Dynamic Learning

Dynamic learning of remote MACs involves:
  • VTEP discovery—When a VNI is configured on a gateway, other VTEPs in the network would somehow have to discover the existence of the VTEP(s) this gateway is configured with.
    Note

    Note

    VTEP discovery is only supported using OSPF (Open Shortest Path First) extension. But not through receiving an encapsulated frame.
  • Remote MAC to IP—When an encapsulated frame is received from a remote VM, a VTEP needs adds an entry in its filtering database that binds the remote VM‘s MAC to the IP address of the remote VTEP
VXLAN supports standard and explicit-remotes flooding modes:
  • Explicit-remotes mode—VTEPs participating in a VNI are created statically either by the user or the controller.
  • Standard mode—OSPF and BGP are used to signal existence of other VTEPs. Traffic from unknown VTEPs is dropped and MAC to IP bindings are never learned.

Additionally the MAC-to-remote IP binding is added to the filtering database associated with the VNI‘s overlay network. The received encapsulated frame can either be addressed to the VTEP directly (in the case of known unicast) or to a multicast group that the VTEP joined.

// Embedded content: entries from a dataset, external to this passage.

Computed values

compound & symmetry & system & expt. & functional & remark & result \\
\hline
alpha-PbO2-type tin(IV) oxide(0 0 1) & - & 5.2 Å film & SnO2 (rutile, P42/mnm): electron affinity = 4.5 eV (approximate, from conduction band minimum versus vacuum) & HSE06@PBE & - & electron affinity 6.20 eV \\
Ga4Al2P5N & C2 & Zn replacing Al, 1 in 6 & - & PET-OMAD-S (machine-learned potential) & - & substitution energy 1.40 eV \\
Cd2STe & Pmn21 & - & - & DFT (LDA) & - & shear modulus (Hill average) 16.77 GPa; Young's modulus (Hill average) 45.50 GPa; Poisson's ratio (Hill average) 0.357; longitudinal speed of sound in a polycrystal 3.674 km/s; transverse speed of sound in a polycrystal 1.732 km/s; elastic Debye temperature 189.9 K \\
TiSi3O8 & Immm & - & - & DFT-PBEsol & - & computed band gap 1.74 eV \\
rock-salt HfN & Fm-3m & (110) surface, 11.3 Å film & bulk HfN (Fm-3m): band gap = 0 eV (a metal, no gap) & DFT-PBE & - & computed band gap 0.00 eV \\
Li2CoCl4 & Cmmm & Fe replacing Co, 1 in 4 & - & DFT (r2SCAN) & - & net spin moment of the cell 13 μB; largest spin moment on one atom 3.687 μB \\
GaBSb2(11-20) & P3m1 & 6.0 Å film & - & optB88-vdW & doubtful & density of states within about 0.2 eV of the Fermi level 0.205 states/eV per atom \\
CoCu(10-10) & P63/mmc & 6.4 Å film & - & RPBE & doubtful: it includes the strain energy of another functional's geometry & surface energy 1.92 J/m² \\
CuZnS2 & P3m1 & Ag replacing Cu, under +2% of biaxial strain in the (0001) plane, 1 in 9 & - & DFT-PBE & doubtful: it includes the strain energy of another functional's geometry & substitution energy 0.54 eV \\
Mg6TeSeO12 & R-3 & - & - & rSCAN & - & mean electron effective mass 0.54 electron masses \\
cadmium dichloride (CdCl2) & - & Sb replacing Cd in a sheet, 25% Sb & - & DFT (LDA) & - & ionization potential 5.29 eV \\
FeNi3B2 & Fmm2 & - & - & DFT-PBE & - & density of states within about 0.2 eV of the Fermi level 0.806 states/eV per atom; spin polarisation near the Fermi level -28.98 %; largest spin moment on one atom 1.882 μB \\
rhombohedral elemental antimony(10-11) & - & 14.4 Å film & Sb (R-3m): work function = 4.7 eV & DFT-PBE & - & work function 4.47 eV \\
Ga3TeSe2 & - & 2D sheet & - & DFT (r2SCAN) & - & electron affinity 3.70 eV \\
AuInSe2 & R3m & neutral vacancy on the Au sublattice, 28-atom cell & - & DFT-PBE & doubtful: the average over energy may be far from the value at the Fermi level itself, and can even change the other way & density of states within about 0.4 eV of the Fermi level 0.242 states/eV per atom \\
ordered GaP0.2As0.8 & Cm & neutral P-on-Ga antisite defect (site 5 of 5), 30-atom cell, from the pure elements & - & PBE+D3(BJ) & doubtful: it includes the strain energy of another functional's geometry & formation energy 2.37 eV \\
TaW2(1 0 0) & Fmmm & 8.0 Å film & - & DFT-PBEsol & doubtful: the cells may differ in a second way, such as a distortion that only some of them made, so their differences needn't come from the stated change & surface energy 3.98 J/m² \\
elemental thallium (Tl) & P63/mmc & (0001) facet, 11.1 Å film & Tl (P63/mmc): work function = 3.84 eV (contact potential difference) & DFT-PBEsol & - & work function 3.53 eV \\
rock-salt LaAs & Fm-3m & - & volume = 28.72 Å³/atom (diffraction) & MACE-MPA-0 (machine-learned potential) & - & volume 29.8 Å³ per atom \\
PtNiGe2 & Pmn21 & - & - & DFT (r2SCAN) & - & formation energy -0.37 eV per atom \\
Ba4BiSb & I4mm & - & - & SevenNet-0 (machine-learned potential) & - & shear modulus (Hill average) 8.66 GPa; Young's modulus (Hill average) 22.70 GPa; elastic constant C11 23.51 GPa; elastic constant C12 13.09 GPa; elastic constant C13 16.69 GPa; elastic constant C33 54.55 GPa \\
Mg3CTe & Pm-3m & Se substituting for Te, 1 in 8 & - & PET-MAD-S 1.6 (machine-learned potential) & - & substitution energy -0.62 eV \\
NaBaPdH3 & P63/mmc & Sr substituting for Na, 1 in 6 & - & DFT-PBE & - & net spin moment of the cell 0.999 μB; largest spin moment on one atom 0.059 μB \\
Mg2CdZnO4 & R3m & - & - & DFT (r2SCAN) & - & computed widest gap near the Fermi level 1.888 eV; computed gap between filled and empty levels 1.888 eV \\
DFT results

Sb2Se3 (20-1) surface [C2/m], SbSe termination above Se and Sb by r2SCAN+rVV10 -> direction-averaged surface stress (tensile positive) 0.3 N/m
Zn2CdS3 [Cc], Zn vacancy, Wyck. 4a, frac. coords. 0.0 0.25 0.5 by r2SCAN with HSE06 band edges -> zero-phonon line for electron capture in charge state -1 1.61 eV, reorganization energy for electron capture by the q = -1 defect 0.38 eV, average phonon energy ⟨ħω⟩ for electron trapping at a defect of charge -1 22 meV, S (Huang–Rhys, lower bound) for e⁻ capture at q = -1 17.2, classical NMP barrier (e⁻ capture, initial charge state -1) 0.98 eV, Eem (radiative e⁻ capture, initial charge -1) 1.23 eV
cubic BN, H at an interstitial site paired with a B vacancy by HSE06 -> (1+/0) thermodynamic transition level above the valence band edge 0.35 eV, (1+/0) thermodynamic transition level below the conduction band edge 5.44 eV, (0/1-) thermodynamic transition level above the valence band edge 1.91 eV, (0/1-) thermodynamic transition level below the conduction band edge 3.88 eV, (1-/2-) thermodynamic transition level above the valence band edge 2.56 eV, (1-/2-) thermodynamic transition level below the conduction band edge 3.24 eV
Ge8Se7S [P-1], interstitial S by r2SCAN+rVV10 with HSE06 band edges (remark: further charges may be stable) -> (0/2-) thermodynamic transition level above the valence band edge 0.90 eV, (0/2-) thermodynamic transition level below the conduction band edge 0.51 eV
cotunnite-type CaH2 [Pnma], H vacancy, site 4c at 0.36 0.25 0.43 by HSE06 (remark: further charges may be stable) -> (1+/0) thermodynamic transition level above the valence band edge 2.84 eV, (1+/0) thermodynamic transition level below the conduction band edge 1.22 eV, (0/1-) thermodynamic transition level above the valence band edge 4.00 eV, (0/1-) thermodynamic transition level below the conduction band edge 0.05 eV
InO [I4/mmm], (001) surface, ending in In over 2 O, from the bulk band edges by HSE06 -> electron affinity 4.05 eV
CoFe14Ge (110) surface [Cmmm], Fe3Ge termination above 4 Fe by r2SCAN -> work function φ 4.26 eV
CrGeS3 [P2_1/m] by r2SCAN+rVV10 -> exfoliation energy normalised by in-plane area 18.6 meV/Å^2, per-atom exfoliation energy 40 meV atom⁻¹, exfoliation energy from a more stable stacking 19.2 meV/Å^2, ionization potential (IP) of the isolated layer 5.84 eV
K2AgTaS4 [Fddd], (010) surface, ending in 2 S over K2AgTa, from the bulk band edges by HSE06 -> VBM depth below vacuum 6.20 eV
Ni3Ca2O8 (110) surface [C2/m], O termination above O and Ca by r2SCAN+U -> energy of filled surface states above the top of the valence band 0.13 eV, depth of empty surface states below the conduction band minimum 0.29 eV, direction-averaged surface stress (tensile positive) 1.4 N/m
C20H10BF2N3S4 [P-1], N vacancy, 2i site at (0.26, 0.86, 0.28), in equilibrium with the host's decomposition products by r2SCAN+rVV10 with HSE06 band edges -> defect formation energy of the +1 charge state for EF at the valence band edge 2.47 eV, defect formation energy of the 0 charge state for EF at the valence band edge 1.92 eV, defect formation energy of the -1 charge state for EF at the valence band edge 3.02 eV
α-YSF, S antisite on the F site, growth conditions most conducive to defect formation by r2SCAN with HSE06 band edges (remark: further charges may be stable) -> midgap formation energy 1.80 eV
GaZn3AgS5 [P1], substitutional Ni impurity at the Zn site, Wyck. 1a, frac. coords. 0.01 0.79 0.41 by r2SCAN with HSE06 band edges (remark: further charges may be stable) -> (1+/0) thermodynamic transition level above the valence band edge 0.32 eV, (1+/0) thermodynamic transition level below the conduction band edge 2.54 eV, (0/1-) thermodynamic transition level above the valence band edge 1.92 eV, (0/1-) thermodynamic transition level below the conduction band edge 0.93 eV
Zr0.5Ta0.5Ir3 [Pm-3m], random alloy by r2SCAN -> mean atomic volume 15.1 Å^3/atom
α-Ga4GeO8 [C2/m], Ga vacancy, 4i site at (0.46, 0, 0.28), under the growth conditions most favorable for the defect by r2SCAN with HSE06 band edges -> midgap formation energy 4.50 eV
SnMgHo (110) surface [I4/mmm], half a plane of Mg termination above HoSn by r2SCAN -> perpendicular relaxation of the outermost magnesium atoms away from the slab's central plane -0.16 angstrom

Gateways will need to age remote VTEPs as done with MAC-to-IP bindings to ensure that the number of remote VTEPs does not remain monotonically non-decreasing over time.

A VM‘s MAC-to-IP binding may change if it has been migrated using Vmotion. As with FDB (forwarding database) learning, VTEPs need to dynamically detect these moves based on received traffic and update their filtering databases.